Ulajh spy thriller review: Sudhanshu Saria's political thriller on diplomatic missions, which released in theatres on Friday, also starring Roshan Mathew, Meiyang Chang and Rajesh Tailang, shows that saving the nation can be done minus the jingoism, but, true to its title, the film's writing gets convoluted.

August 02, 2024 / 10:49 IST
'Ulajh', starring Jahnvi Kapoor, Gulshan Devaiah, Roshan Mathew, Meiyang Chang and Rajesh Tailang, released in theatres on August 2.

Ulajh dives into the closed world of diplomats (IFS, or Indian foreign services), which is not oft seen on the big screen. It goes meta and stars a Bollywood nepo kid so as to take a dig at nepotism, albeit in another sector.

Ulajh Movie Review: The Plot

A spy thriller should have a grand opening, but this one, like its protagonist, falls flat. Suhana Bhatia (Janhvi Kapoor), a third-generation civil servant, has been made the country’s youngest deputy high commissioner in the IFS. Her father Vanraj Bhatia (Adil Hussain), India’s permanent representative to the United Nations, questions her deputation at such a young age. She’s on a mission to prove that she’s worth her salt and to clear her name as an alleged ISI spy, whose action can put a peace plan with Pakistan at risk. On deputation in London, she gets played on, in more ways than one.

The film entwines the world of IFS with that of R&AW (Research and Analysis Wing) and Black Cats (National Security Guard).

Ulajh Movie Trailer

The Ulajh trailer showed promise of a thrilling narrative and looked intriguing with a woman on a mission.

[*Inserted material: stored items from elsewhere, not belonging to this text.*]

Computed values

Task: estimate the DFT-PBEsol result for Al2LiO6Ta (Pnnm).
Answer: calculated bandgap energy 3.63 eV

Q: What does r2SCAN+rVV10 give for MnO3Si (R-3) ((0001)-plane biaxial strain: +0.8%)?
A: The magnetic moment is 0.00 μB/atom.

Q: What does BLYP give for CdO6PtSn2 (Cmmm) (-0.75% [001] uniaxial strain)?
A: The DOS near EF (about ±0.2 eV) is 0.099 states/eV per atom, the E_strain is 0.448 meV/atom and the uniaxial stress (tension positive) is -1.395 GPa.

Task: estimate the DFT-r2SCAN result for HfZnZr (I4mm) (using the ZrTiZn cell parameters).
Answer: lowest ω_opt(Γ) (< 0 if imaginary) 149.0 cm⁻¹

Task: estimate the DFT-r2SCAN result for PbSn2ZnS4 (Cm) (+3% biaxial strain in the (100) plane) (remark: without LO-TO splitting).
Answer: ω_max(Γ) 319 cm⁻¹

Task: estimate the DFT-r2SCAN result for Au2MgSc (P63/mmc).
Answer: DOS near EF (about ±0.2 eV) 0.625 states/eV per atom

Task: estimate the DFT-PBEsol result for HfNbP (P-62m).
Answer: elastic stiffness constant C33 306.2 GPa, elastic stiffness constant C44 121.8 GPa, polycrystalline Poisson's ratio ν (Hill average) 0.290, longitudinal acoustic velocity (polycrystalline average) 5.563 km s⁻¹, vt (polycrystal) 3.028 km s⁻¹ and elastic Debye temperature θD 396.4 K

Task: estimate the r2SCAN+D3(BJ)-ATM+SOC result for AsGa2O8Ta (Cmmm).
Answer: calculated bandgap energy 1.73 eV

Q: What does DFT-r2SCAN give for CdSSeZn (Cm) ((001)-plane biaxial strain: +1%)?
A: The cell volume per atom is 24.2 Å³ per atom.

Task: estimate the DFT-PBEsol result for GdScO3 (Pnma) (-1% uniaxial strain along [001]).
Answer: lowest ω_opt(Γ) (< 0 if imaginary) 82.05 cm⁻¹

Q: What does r2SCAN+SOC give for As2Cd2Ge2P2PbSn (P1)?
A: The cell volume per atom is 24.5 Å³ per atom.

Task: estimate the WC result for scheelite LaNbO4 (+1.6% biaxial strain in (001), no Poisson relaxation).
Answer: E_strain 6.784 meV/atom and ⟨σ∥⟩ (tension positive) 4.703 GPa

Task: estimate the SCAN+rVV10 result for HSb (P21/m).
Answer: cell volume per atom 20.6 Å³ per atom

Task: estimate the DFT-HSE06 result for SrRhNi (Imma) (on the lattice of CaRhNi).
Answer: calculated bandgap energy 0.00 eV

Q: What does r2SCAN+rVV10 give for Rh4Pt (I4/m)?
A: The DOS near EF (about ±0.2 eV) is 1.358 states/eV per atom.

Task: estimate the DFT-PBEsol result for AuCu4InSn2 (Pmm2).
Answer: formation energy from the elements 0.04 eV atom⁻¹

Task: estimate the DFT-r2SCAN result for AlCoMn2 (F-43m) (+3% biaxial strain in (110), no Poisson relaxation) (remark: doubtful: the run may have ended in a false, metastable or unconverged electronic or spin state).
Answer: lowest ω_opt(Γ) (< 0 if imaginary) 132.7 cm⁻¹

Task: estimate the DFT-PBEsol result for AuIr2Ti (P4/mmm).
Answer: formation energy from the elements -0.47 eV atom⁻¹

Task: estimate the DFT-PBEsol result for Au4CuSi (Cmmm).
Answer: cell volume per atom 15.5 Å³ per atom

Q: What does evGW@r2SCAN give for Cl2HgSb2Se2 (C2/m)?
A: The calculated bandgap energy is 1.78 eV.

Q: What does rev-vdW-DF2 give for S6Sn2Ti (C2/m) (using the Sn2TiSe6 cell parameters)?
A: The calculated bandgap energy is 0.00 eV.

Q: What does DFT-PBEsol give for Al3Ga3Ni4Ta2 (I4/mmm) (using the V2Ni4Al3Ga3 cell parameters)?
A: The DOS near EF (about ±0.4 eV) is 0.408 states/eV per atom.

Task: estimate the DFT-r2SCAN result for Al3Ga4P3Sb4 (R3m) (+6.75% shear deformation between [0001] and [1-100]).
Answer: lowest ω_opt(Γ) (< 0 if imaginary) 30.44 cm⁻¹

Task: estimate the DFT-PBEsol result for Si9C (R3m).
Answer: cell volume per atom 18.1 Å³ per atom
- ordered In₀.₅Al₀.₅Se (space group P4/mmm): LDA DOS near EF (about ±0.2 eV) 0.457 states/eV per atom, average Fermi velocity 8.166 10⁵ m/s
- SrAg₃ (space group Pmmn): MACE-MPA-0 (machine-learned potential) mean atomic volume 25 Å3/atom
- Cs5AuAsP (space group R-3m), R-3m order with 100% unlike pairs: PBEsol electron effective mass m* 0.42 m₀
- Ti₂RuNi₂Pt₅ (space group P4/mmm), same cell size and shape as Ti₂RuNi₂Al₅: HSE06 calculated band-gap energy 0.0 eV
- Y₄Ir₃Au (space group P4/mmm): LDA (remark: doubtful) DOS near EF (about ±0.2 eV) 0.466 states/eV per atom
- B₂PAs (space group P3m1): PBEsol lowest zone-center optical phonon frequency (negative if imaginary) 169.3 cm^-1, ε∞ (isotropic average) 9.497, n_avg (long-wavelength limit, mean over directions) 3.082, signed birefringence (nε − nω) 0.111
- AuInSn₄ (space group I4̄m2), same cell size and shape as AuAgSn₄: BEEF-vdW DOS near EF (about ±0.2 eV) 0.555 states/eV per atom
- CaIrGaSn (space group Cmc21), at 2 GPa: TM DOS near EF (about ±0.2 eV) 0.474 states/eV per atom
- Fe3Zn (space group Immm): MACE-MPA-0 (machine-learned potential) incompressibility 158 GPa
- NpNi₂Pb₂ (space group I4/mmm): LDA magnetic moment per atom 0.0 μ_B/atom
- 1T-tungsten disulphide: vdW-DF2 incompressibility 45 GPa [experiment: WS2 (P63/mmc): bulk modulus = 61 GPa]
- BaAl2Ga2O7 (space group P63/m), at 3 GPa: PBEsol calculated band-gap energy 4.1 eV
- YPt5As (space group P4/mmm): PBEsol ΔEf -0.7 eV atom⁻¹
- SrRuFeO6 (space group P-31c), -3% biaxial strain in the (0001) plane: PBEsol+SOC (remark: doubtful: the cells may be in different spin or electronic states, so their differences needn't come from the stated change) magnetic moment per atom 0.4 μ_B/atom
- Rb₂MgCaF₆ (space group Fm3̄m): PET-MAD-S 1.6 (machine-learned potential) (remark: without LO-TO splitting) highest optical phonon frequency at Γ 478 cm^-1
- TiFe₂Zn (space group P4/mmm): r2SCAN (remark: doubtful) DOS near EF (about ±0.2 eV) 0.671 states/eV per atom, average Fermi velocity 2.854 10⁵ m/s, spin polarization near the Fermi level -58.28 %, largest local magnetic moment (spin contribution) 2.417 Bohr magnetons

Like the lead pair (Vijay Sethupathi and Katrina Kaif) in Sriram Raghavan’s film Merry Christmas (2023), Janhvi Kapoor and Gulshan Devaiah make for an unusual pairing, too.

Ulajh Movie Overview

On the face of it, Ulajh is a father-daughter film but the complicated relationship of father-daughter is told not shown. Any son would have done the same, gone to great lengths to make their father proud. Films have exploited that trope since time immemorial, and more recently, in the Ranbir Kapoor-starrer Animal (2023), where, just to rise in his father’s esteem, a psychologically disturbed son wreaks havoc.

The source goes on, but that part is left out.